Abstract
THIS is not, as might be supposed, a popular sketch of the geology of the Isle of Man. It is a description of certain highly hypothetical changes in the relations of sea and land that are held to have taken place within historic times. Five successive lowerings of the sea are said to have left their traces in wave-worn terraces, and these records were all formed in the last 2000 years (p. 39). Seeing that the Mona of Tacitus (p. 2) is moved by the author from Anglesey to the Isle of Man, we may well have doubts as to his historic judgment. One of the withdrawals of the sea is placed in 1538, so as to coincide with the enlargement of the shore near Pozzuoli; and such changes are attributed to movements of the axis of rotation of the earth, or to movements of the shell of the earth over the axis of rotation. The author does not seem quite clear as to which of these he adopts; but his context usually conveys the latter impression.
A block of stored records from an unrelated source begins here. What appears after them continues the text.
Relaxed structures: V2MoS6

Hydrostatic pressure was applied to V2MoS6. The atoms and the lattice relaxed at each pressure.

V2MoS6 (P42/mnm), relaxed in r2SCAN (VASP):
{"group": "P4_2/mnm", "cell": {"a": 5.737, "c": 9.727}, "sites": [["Mo", "2a", 0, 0, 0], ["S", "4f", 0.1922, 0.8078, 0.5], ["S", "8j", 0.2109, 0.7891, 0.1684], ["V", "4e", 0, 0, 0.3129]]}

V2MoS6 (P42/mnm), at 5 GPa, relaxed in r2SCAN (VASP):
{"group": "P4_2/mnm", "cell": {"a": 5.666, "c": 9.583}, "sites": [["Mo", "2a", 0, 0, 0], ["S", "4f", 0.1935, 0.8065, 0.5], ["S", "8j", 0.213, 0.787, 0.1683], ["V", "4e", 0, 0, 0.313]]}

V2MoS6 (P42/mnm), at 5 GPa, relaxed in PBEsol (VASP):
{"group": "P4_2/mnm", "cell": {"a": 5.635, "c": 9.375}, "sites": [["Mo", "2a", 0, 0, 0], ["S", "4f", 0.1957, 0.8043, 0.5], ["S", "8j", 0.2157, 0.7843, 0.1683], ["V", "4e", 0, 0, 0.3137]]}

V2MoS6 (P42/mnm), at 10 GPa, relaxed in r2SCAN (VASP):
{"group": "P4_2/mnm", "cell": {"a": 5.608, "c": 9.456}, "sites": [["Mo", "2a", 0, 0, 0], ["S", "4f", 0.1945, 0.8055, 0.5], ["S", "8j", 0.2146, 0.7854, 0.1682], ["V", "4e", 0, 0, 0.3132]]}

V2MoS6 (P42/mnm), at 10 GPa, relaxed in PBEsol (VASP):
{"group": "P4_2/mnm", "cell": {"a": 5.582, "c": 9.246}, "sites": [["Mo", "2a", 0, 0, 0], ["S", "4f", 0.1974, 0.8026, 0.5], ["S", "8j", 0.2169, 0.7831, 0.1684], ["V", "4e", 0, 0, 0.3149]]}

V2MoS6 (P42/mnm), at 15 GPa, relaxed in r2SCAN (VASP):
{"group": "P4_2/mnm", "cell": {"a": 5.56, "c": 9.342}, "sites": [["Mo", "2a", 0, 0, 0], ["S", "4f", 0.1953, 0.8047, 0.5], ["S", "8j", 0.2158, 0.7842, 0.1681], ["V", "4e", 0, 0, 0.3132]]}

V2MoS6 (P42/mnm), at 15 GPa, relaxed in PBEsol (VASP):
{"group": "P4_2/mnm", "cell": {"a": 5.54, "c": 9.115}, "sites": [["Mo", "2a", 0, 0, 0], ["S", "4f", 0.2003, 0.7997, 0.5], ["S", "8j", 0.2177, 0.7823, 0.1691], ["V", "4e", 0, 0, 0.3181]]}
Relaxed structures: GeO2

One point defect at a time was put into strained GeO2: O vacancy; Ge vacancy. The perfect cell has 24 atoms. Its lattice was held, and the atoms relaxed.

GeO2 (Pnnm), under -1% of biaxial strain in the (100) plane, relaxed in PBEsol (GPAW):
{"group": "Pnnm", "cell": {"a": 4.386, "b": 4.499, "c": 2.857}, "sites": [["Ge", "2a", 0, 0, 0], ["O", "4g", 0.2013, 0.1872, 0.5]]}

A neutral O vacancy in GeO2 (Pnnm), under -1% of biaxial strain in the (100) plane, 24-atom cell, relaxed in PBEsol (GPAW):
23
Lattice="-4.3862 0 -4.4989 -4.3862 0 4.4989 4.3862 5.7137 0" pbc="T T T"
Ge -4.43 0 -4.447
O -3.449 1.418 -3.718
O -5.67 0 -3.118
O -1.328 2.916 -3.082
Ge -2.174 1.442 -2.27
Ge -2.264 4.364 -2.184
O -3.062 0 -1.418
O -3.082 2.826 -1.395
O -0.811 1.414 -0.905
O -5.289 1.418 -0.819
O -0.903 4.296 -0.819
Ge -4.378 0 -0.012
Ge -4.402 2.854 0.015
Ge -0.016 2.859 0.015
O -3.449 4.295 0.781
O -3.527 1.419 0.859
O 0.859 4.295 0.859
O -5.687 0 1.404
O -1.328 2.798 1.417
Ge -2.174 4.272 2.228
Ge -2.264 1.349 2.315
O -3.082 2.887 3.104
O -0.811 4.3 3.594

A neutral Ge vacancy in GeO2 (Pnnm), under -1% of biaxial strain in the (100) plane, 24-atom cell, spin-polarized, relaxed in PBEsol (GPAW):
{"group": "C2/m", "cell": {"a": 8.772, "b": 11.427, "c": 6.283, "beta": 134.27}, "sites": [["Ge", "2d", 0, 0.5, 0.5], ["Ge", "4g", 0, 0.1243, 0], ["Ge", "4g", 0, 0.3756, 0], ["Ge", "4h", 0, 0.244, 0.5], ["O", "4i", 0.0042, 0.5, 0.8088], ["O", "4i", 0.0065, 0, 0.8148], ["O", "8j", 0.0031, 0.2481, 0.8069], ["O", "8j", 0.1932, 0.3743, 0.6893], ["O", "8j", 0.2035, 0.1288, 0.6983]]}

Relaxed structures: BiSeI

Films of BiSeI with (010) faces were cut to different thicknesses. Each has the bulk's composition, and bare surfaces. The in-plane lattice was held at the bulk's, and all atoms relaxed.

BiSeI (Pnma), relaxed in r2SCAN (VASP):
{"group": "Pnma", "cell": {"a": 8.962, "b": 4.259, "c": 11.025}, "sites": [["Bi", "4c", 0.1148, 0.75, 0.8718], ["I", "4c", 0.0206, 0.75, 0.3193], ["Se", "4c", 0.1693, 0.25, 0.0419]]}

BiSeI (Pnma), relaxed in PBEsol (VASP):
{"group": "Pnma", "cell": {"a": 8.629, "b": 4.186, "c": 10.627}, "sites": [["Bi", "4c", 0.1296, 0.75, 0.8712], ["I", "4c", 0.0202, 0.75, 0.3253], ["Se", "4c", 0.1726, 0.25, 0.0499]]}

The (010) surface of BiSeI (Pnma), 4.2 Å film, relaxed in r2SCAN (VASP):
12
Lattice="11.0126 0 0 0 8.968 0 0 0 15.1165" pbc="T T F"
Se 6.08 3.375 6.097
Se 10.439 7.86 6.097
I 3.561 0.153 6.179
I 1.945 4.637 6.179
Bi 9.53 1.133 7.351
Bi 6.989 5.617 7.351
Bi 4.024 3.351 7.765
Bi 1.483 7.835 7.765
I 9.068 4.331 8.938
I 7.451 8.815 8.938
Se 0.574 1.109 9.02
Se 4.932 5.593 9.02

The (010) surface of BiSeI (Pnma), 4.2 Å film, relaxed in PBEsol (VASP):
12
Lattice="10.6218 0 0 0 8.6292 0 0 0 15.1165" pbc="T T F"
I 3.489 0.177 6.048
I 1.821 4.491 6.048
Se 5.973 3.176 6.152
Se 9.96 7.491 6.152
Bi 9.132 1.15 7.419
Bi 6.8 5.465 7.419
Bi 3.821 3.165 7.698
Bi 1.49 7.479 7.698
Se 0.662 1.138 8.965
Se 4.649 5.453 8.965
I 8.8 4.138 9.069
I 7.132 8.452 9.069

The (010) surface of BiSeI (Pnma), 6.3 Å film, relaxed in r2SCAN (VASP):
18
Lattice="11.0126 0 0 0 8.968 0 0 0 17.233" pbc="T T F"
Se 5.923 2.971 6.393
Se 10.596 7.455 6.393
I 3.287 0.417 6.6
Bi 9.626 0.803 6.643
I 2.219 4.902 6.6
Bi 6.893 5.287 6.643
I 7.362 0.132 8.616
Se 0.38 1.447 8.616
Bi 3.939 3.268 8.616
I 9.157 4.616 8.616
Se 5.126 5.931 8.616
Bi 1.567 7.752 8.616
I 3.287 0.417 10.633
Bi 9.626 0.803 10.59
I 2.219 4.902 10.633
Bi 6.893 5.287 10.59
Se 5.923 2.971 10.84
Se 10.596 7.455 10.84

The (010) surface of BiSeI (Pnma), 6.3 Å film, relaxed in PBEsol (VASP):
18
Lattice="10.6218 0 0 0 8.6292 0 0 0 17.233" pbc="T T F"
Se 5.787 2.84 6.389
Se 10.146 7.155 6.389
I 3.209 0.396 6.632
I 2.102 4.711 6.632
Bi 9.193 0.871 6.691
Bi 6.739 5.186 6.691
I 6.964 0.085 8.616
Se 0.408 1.425 8.616
Bi 3.864 3.004 8.616
I 8.968 4.4 8.616
Se 4.903 5.74 8.616
Bi 1.447 7.319 8.616
Bi 9.193 0.871 10.542
Bi 6.739 5.186 10.542
I 3.209 0.396 10.601
I 2.102 4.711 10.601
Se 5.787 2.84 10.844
Se 10.146 7.155 10.844

The (010) surface of BiSeI (Pnma), 8.5 Å film, relaxed in r2SCAN (VASP):
24
Lattice="11.0126 0 0 0 8.968 0 0 0 19.3494" pbc="T T F"
Se 5.95 3.485 6.106
Se 10.569 7.969 6.106
I 3.533 0.606 6.517
I 1.973 5.09 6.517
Bi 9.535 1.307 6.925
Bi 6.984 5.791 6.925
Bi 4.1 3.587 8.072
Bi 1.406 8.071 8.072
I 7.455 0.06 8.578
I 9.063 4.544 8.578
Se 0.39 1.628 8.79
Se 5.116 6.112 8.79
Se 5.897 2.856 10.559
Se 10.622 7.34 10.559
I 1.949 4.424 10.772
I 3.557 8.908 10.772
Bi 9.606 0.897 11.278
Bi 6.912 5.381 11.278
Bi 4.028 3.177 12.425
Bi 1.478 7.661 12.425
I 9.039 3.878 12.832
I 7.48 8.362 12.832
Se 0.443 0.999 13.243
Se 5.063 5.483 13.243

The (010) surface of BiSeI (Pnma), 8.5 Å film, relaxed in PBEsol (VASP):
24
Lattice="10.6218 0 0 0 8.6292 0 0 0 19.3494" pbc="T T F"
Se 5.892 3.219 6.178
Se 10.041 7.534 6.178
I 3.431 0.459 6.475
I 1.88 4.774 6.475
Bi 9.09 1.258 7.015
Bi 6.842 5.573 7.015
Bi 3.985 3.279 8.097
Bi 1.326 7.593 8.097
Se 0.443 1.555 8.784
I 8.809 4.297 8.768
Se 4.868 5.87 8.784
I 7.123 8.611 8.768
I 3.499 0.018 10.582
Se 5.754 2.759 10.566
I 1.812 4.332 10.582
Se 10.179 7.074 10.566
Bi 9.296 1.036 11.253
Bi 6.637 5.35 11.253
Bi 3.78 3.057 12.334
Bi 1.531 7.371 12.334
I 8.742 3.855 12.874
I 7.191 8.17 12.874
Se 0.581 1.096 13.172
Se 4.73 5.41 13.172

His style may be gauged from the following portion of a sentence, the whole being too long for quotation (p. 94):—“But, according to the wobbling state of the poles of our earth at present, as described by our scientists at the earthquake, that caused so much damage and loss of life at Messina, as described in the Daily Mail, our earth at any moment, with another great earthquake, may lose its centre of gravity at the Poles, and move again slightly in the same direction as it has already done. …”
Mona's Records of the Earth's Changes.
By Joseph Lewin. Pp. iv+100. (Douglas: Brown and Sons, Ltd., 1909.)